There are many challenges that lie ahead -- the ultimate over-stated understatement for this last leg of 2008. As a progressive, I look at how our current economic crisis intersects with our longer-lasting crises in health care, education, and affordable housing to cause and portend ruin for masses of working families. I shudder when I see unemployment rates rising, and can only imagine how many desperate people aren't even included in the already horrific figures because they have either stopped trying to find work, or are stringing enough out of part-time minimum wage jobs so that the ends of their economic belt might occasionally meet before rent is due. I burn to hear of top CEOs flying corporate jets to Washington to beg for bailout money, blaming unions for their troubles while laid-off autoworkers sit down with their spouses late at night, forced to choose between heating their homes and buying Christmas presents for their kids. And after I think of these things, I tend to remember who our next President is, and it gives me some relief from my anxiety. But I am not satisfied, because I am a progressive, and it is not in our nature to be satisfied.
The progressive movement stands for decency and fairness above all. It stands for a government which protects all its people, not just from military attack, but as well from hunger and illness. Progressives believe that government can serve as a force for good in society when it is led by those who will fight for the common good. We believe that a rising tide lifts all boats, and not that bigger boats will somehow lift the tide. The progressive movement has a vital role to play in this new century, not only to counter the influence of those jet-setting beggar executives and their pocket politicians, but to craft a whole new vision for how the world economy should function.
To do that we need passion, intelligence, and unity. But we also need honesty. It is easy to criticize the profit-idolaters and religious zealots. It is more difficult to point that same lens back at our own history and ideas. The progressive movement may have lofty ideals, but we have not always chosen the best means to reach them.

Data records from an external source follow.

These calculated values have been blurred a little, so none is exact.

The short answer is that the approximate DFT (r2SCAN) impurity segregation energy (interface minus bulk Si0.25Ge0.75) for the O interstitial at the interface between the Ge layer and the underlying Si0.25Ge0.75(001) (areal density 0.79 × 10¹⁴ cm⁻²) (remark: the alloy is an ordered stand-in) is 0.03 eV.
If approximate DFT (r2SCAN) is used for As_N-Li_i in wurtzite GaN (P63mc, no. 186), the resulting charge-state transition level (2+/+) referenced to the VBM is -0.54 eV.
Evaluating the electron injection barrier for I4/mcm Cr5B3(001) on P42/nmc HfO2(001) (remark: this method failed a lab check: a barrier's change between two metals on one substrate) with approximate r2SCAN+rVV10 with HSE06 band edges gives 1.91 eV.
In the case of the Si0.5Ge0.5/Si(111) interface containing O interstitials (areal density 1.95 × 10¹⁴ cm⁻²) (remark: the alloy is an ordered stand-in), the energy difference, interfacial interstitial minus principal interface site from approximate DFT (r2SCAN) is about 0.01 eV.
We report the approximate r2SCAN+rVV10 with HSE06 band edges band offset CBM(SrMg2Sb2) − CBM(HfZrO4) for SrMg2Sb2 (0001) on top of triclinic HfZrO4 (110) [baddeleyite (110)] as about -0.63 eV.
Within the approximate DFT (r2SCAN) approximation, the 3D migration energy barrier Em for vacancy-assisted diffusion of substitutional Nb on Zr sites in rock salt ZrN takes the value 3.99 eV.
The approximate hybrid DFT (HSE06) prediction for the charge-state transition level (0/−) referenced to the VBM of Ca_Al-S_N in wurtzite AlN (P63mc, no. 186) (remark: at or just beyond a band edge in HSE06) is about 5.08 eV.
In the case of Hf on In's site next to a vacancy of O in bixbyite In2O3 (Ia-3), the lowest energy found at a separation of 4.78 Å relative to the nearest-neighbor pair (charge state +3) from approximate DFT (r2SCAN) is -0.4 eV.
With approximate DFT (r2SCAN), the lowest energy found at a separation of 4.5 Å relative to the nearest-neighbor pair (charge state +2) for Ge_Ga-Si_Ga in wurtzite GaN (P63mc, no. 186) is about 0.01 eV.
With approximate hybrid DFT (HSE06), the charge-state transition level (−/3−) referenced to the VBM for Ge_Al-Li_Al in wurtzite AlN (remark: at or just beyond a band edge in HSE06) is 5.58 eV.
The band offset CBM(GaP) − CBM(Al0.875Ga0.125As0.1875P0.8125) for the Al0.875Ga0.125As0.1875P0.8125/GaP heterojunction, (001) orientation, at the in-plane lattice constant of AlP, according to approximate HSE06+SOC, is 0.84 eV.
Approximate DFT (r2SCAN) predicts the minimum segregation energy for O solute in Rh at 500 K to be -1.5 eV.
Method: approximate DFT (r2SCAN); property: E_bind ((As_Ga–C_As)⁻ formed from As_Ga⁰ + C_As⁻, > 0 is attractive); structure: As_Ga-C_As in zinc blende GaAs (F-43m, no. 216); value: -0.20 eV.
Approximate DFT (r2SCAN) E_f^vac for Cr migration by the vacancy mechanism in Ti (P63/mmc, hcp, on Ti's site, paired with a vacancy of Ti): about 2.55 eV.
The approximate DFT (r2SCAN) functional places the E(Al site, bulk In0.5Al0.5P) − E(main interface site) for iron incorporated on aluminum, gallium or indium sites at the interface between In0.5Al0.5P and the In0.5Ga0.5P(001) substrate (areal density 1.55 × 10¹⁴ cm⁻²) at 0.12 eV.
Evaluating the E_bind ((O_i–O_i)²⁻ formed from O_i²⁻ + O_i⁰, > 0 is attractive) for O_i-O_i in β-Si3N4 (P63/m, no. 176) (remark: O_i–O_i can rearrange into a lower defect; the host may rearrange around O_i(-2)) with approximate hybrid DFT (HSE06) gives 1.61 eV.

For nearly a century many progressives pushed Communism and Socialism as the answer to the problems of modern society. We advocated for Stalin and Mao even when we knew, or should have known, about their totalitarian madness. As an interlude, I urge readers to resist becoming defensive at this point. We must admit our weaknesses in order to understand them, and to not repeat the mistakes of the past. We celebrate(d) Castro and Che, Lenin and Trotsky, and countless Third World revolutionaries for their gall to fight against evil capitalists. We decided that governments, well-run, could fix all of our problems through legislation. We danced in the streets for the New Deal and the Great Society programs. When a problem arose, we applied our magic cure: more government spending. We demonized globalization and Wall Street. Now, wait just one second, you say -- this author calls himself a "progressive"? Sounds more like a Fox News pundit! The point I am trying to make here is that we were wrong to believe that government could solve our problems, and we were wrong to believe that the capitalist system is inherently evil. Government should be limited and capitalism is okay...Rush Limbaugh is popping pills and nodding his head. What is this madness?